22 September 2022

Little change in overall activity since Wednesday

I will keep today's update relatively brief... although there is a lot of activity across the basin, none of it has evolved much since yesterday's post.  Fiona is still a Category 4 hurricane about to pass close to Bermuda, Gaston is still a meandering tropical storm near the Azores, and none of the three areas of interest in the deep tropics have become tropical cyclones yet.

Large-scale satellite image of the Atlantic basin. Hurricane Fiona and Tropical Storm Gaston are the top, while Invest 98L, 99L, and 90L are circled along the bottom.

Fiona continues to be a very powerful hurricane... it's now been a major hurricane for 2.5 days and it has more to go.  It will pass just west of Bermuda tonight, close enough to produce destructive winds and storm surge.  Peak sustained winds are still at 130 mph and tropical storm force winds extend an average of 175 miles from the center.  In the loop below, Bermuda is the white speck northeast of Fiona's center.


The upcoming landfall in eastern Nova Scotia on Saturday morning is still expected to be historic.  As I mentioned yesterday, the storm could break all-time record-low surface pressure values there, and with forecast sustained winds of 90 mph, it will also be one of the most intense storms that area has ever seen... comparable to Juan in 2003 which made landfall on the western end of Nova Scotia.

This most recent run of the HWRF model brings it to landfall with a central pressure of 914 mb, which is just unthinkable.  For perspective, at lower latitudes that would be a Category 5 hurricane.  This will be a storm for the Canadian history books.


I'm going to skip over Gaston and Invest 99L today and move on to Invest 90L next, which is the disturbance right on the coast of Africa.  NHC is giving that a 60% probability of becoming a tropical cyclone within the next couple of days, but not only is it REALLY far east, the forecast is for it to move north!  

I found just three other examples of this happening (a wave coming off of Africa, developing, and turning north, all before reaching Cabo Verde): Tropical Storm Becky in 1962, Tropical Storm Ginger in 1967, and an unnamed tropical storm in 1988.

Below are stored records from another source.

Computed values

compound; space group; system; functional; result; observed
tetragonal tungstia; P4/nmm, No. 129; -1.5% biaxial strain parallel to (100), zero out-of-plane strain; DFT-PBEsol; "mean distance to the nearest neighbour 1.829 Å; shortest distance from O to its first shell of neighbours 1.772 Å; longest distance from O to its first shell of neighbours 1.887 Å"; -
monoclinic Mo4S3Se4Te; Pm, No. 6; -1% [010] uniaxial strain; PBE+D3(BJ); "longest distance from Se to its first shell of neighbours 2.539 Å; mean transverse strain 0.185 %"; -
orthorhombic Ag3Cu3Sn2; Pmm2, No. 25; -2% (001) biaxial strain; DFT-r2SCAN; volume 16.4 Å³ per atom; -
cubic ordered In0.75Ga0.25As; P-43m, No. 215; +0.8% [111] uniaxial strain; PBE+D3; calculated band gap 0.00 eV; unstrained In0.75Ga0.25As (alloy, F-43m): band gap = 0.57 eV (13 K, photoluminescence)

| Formula | Symmetry | Case | Theory | Volume [Å³/atom] |
|---|---|---|---|---|
| Ga2BAs3 | P3m1 | ε_biax = +2.4% in the (10-10) plane | PBE+D3 | 20.9 |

crystal; symmetry; theory; r2SCAN-calculated gap including spin-orbit effects [eV]
SbPO2F6; P-1; r²SCAN + SOC; 5.63
AcB2O4Br; P-1; r²SCAN + SOC; 5.24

Computed values

NiRh$_2$ (Immm)
functional: r2SCAN meta-GGA
bulk modulus B$_0$: 236 GPa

In the satellite loop below, you can see that it has a very limited future -- it's ingesting huge amounts of dry, dusty Saharan air.

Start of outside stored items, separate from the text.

CuSiN2 [I-42d], at 2.5 GPa by DFT-PBE -> max. atomic spin moment ms 0.499 Bohr magnetons
layered lithium niobite, pressurized to 1.5 GPa by DFT-r2SCAN -> volume per atom 9 Å3/atom; vs experiment: LiNbO2 (P63/mmc) at ambient pressure: volume = 9.66 Å³/atom (diffraction)
dibarium titanate (Ba2TiO4) [I4/mmm], keeping the Sr2TiO4 lattice by DFT-PBEsol -> modulus of rigidity (Hill average) 56.68 GPa, Hill-averaged Young's modulus 156.1 GPa, C11 335.6 GPa, C12 140.0 GPa, C13 140.1 GPa
IrRhPt6 [P-6m2], under biaxial strain of -3.6% in the (0001) plane by rev-vdW-DF2 -> mean density of states in a window of roughly ±0.2 eV centred on EF 1.548 states/eV per atom
GeSi2N4 [P2_1/m], under biaxial strain of +1% in the (001) plane by DFT-PBEsol (remark: doubtful) -> electron band mass 0.43 m_e
AgAuB2C2 [P-3m1], under biaxial strain of -2% in the (0001) plane by rev-vdW-DF2 -> volume per atom 11 Å3/atom
alpha-trigermanium tetranitride, under biaxial strain of +2% in the (10-10) plane by DFT-PBE -> computed band gap Eg 2.1 eV
RuIr2Ni3Si3 [Amm2] by RPBE -> mean density of states in a window of roughly ±0.2 eV centred on EF 0.505 states/eV per atom
ordered Hf0.75Zr0.25N [Pm-3m] by DFT-PBEsol -> heat of formation -1.9 eV/atom
In2PBr, sheet by DFT-PBEsol -> cell length a 3.803 Å, unit cell dimension b 5.471 Å, average nearest-neighbor distance 2.648 Å, z_max − z_min of the atomic positions 9.394 Å, distance from phosphorus to the closest atom in its first coordination shell 2.557 Å, distance from P to its farthest first-shell neighbor 2.814 Å
hcp metallic rhodium [P6_3/mmc] by revPBE -> volume per atom 14 Å3/atom; vs experiment: Rh (Fm-3m): volume = 13.75 Å³/atom (diffraction)
titanium orthosilicate (TiSiO4) [Cmmm] by WC -> hole effective mass mh* harmonically averaged over directions 1.729 m_e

Finally, Invest 98L continues to hug the coast of Venezuela and is about to pass just north of Bonaire, Curacao, and Aruba.  All of the model guidance indicates that it will begin to drift north away from land, gradually escape the strong wind shear, and likely become a named storm by Sunday when it's south of Jamaica.  As hostile as the environment is now, that is likely to change real fast this weekend.


The magnitude of the vertical wind shear is expected to be half of what it is now by Sunday, and half of that again by Wednesday. The images below show the sea surface temperature and the ocean heat content as alternating frames to illustrate where the water is warmest AND where that warm water extends the deepest (ocean heat content values are missing where the water is too shallow).  The western Caribbean is primed for whatever comes its way. 

I'll use the same format of track forecasts as before to make comparisons easier.  The European model's ensemble is on the left and the American model's ensemble is on the right.  I'll point out that the European ensemble has not moved much, while the American ensemble has drifted westward over the past few cycles.  Although not shown, the deterministic runs from the global models are not shy about creating a powerful hurricane by Monday.  Most favor tracks toward Cuba and then Florida, while the American model tracks the storm into the central Gulf and north from there.


As before, anyone in the Yucatan, Jamaica, Cuba, Florida, and the northern US Gulf coast should be paying close attention and be prepared to begin preparations as the track forecasts narrow.  This could be the type of storm that takes a long time to finally form but when it does, there's a short fuse until it makes landfall somewhere as a hurricane.


1 comment:

  1. Thank you Brian. Isn't 98L the 9th tropical depression, to become Hermine ? Interesting that Hurricane Hermine was the 9th tropical depression in 2016, and 1st to hit FL since Wilma in 2005, as well as developing in the Gulf, same predicted for 98L. Lots of recurrences here. I'm a S. Fl resident so my hope is the American Model is right.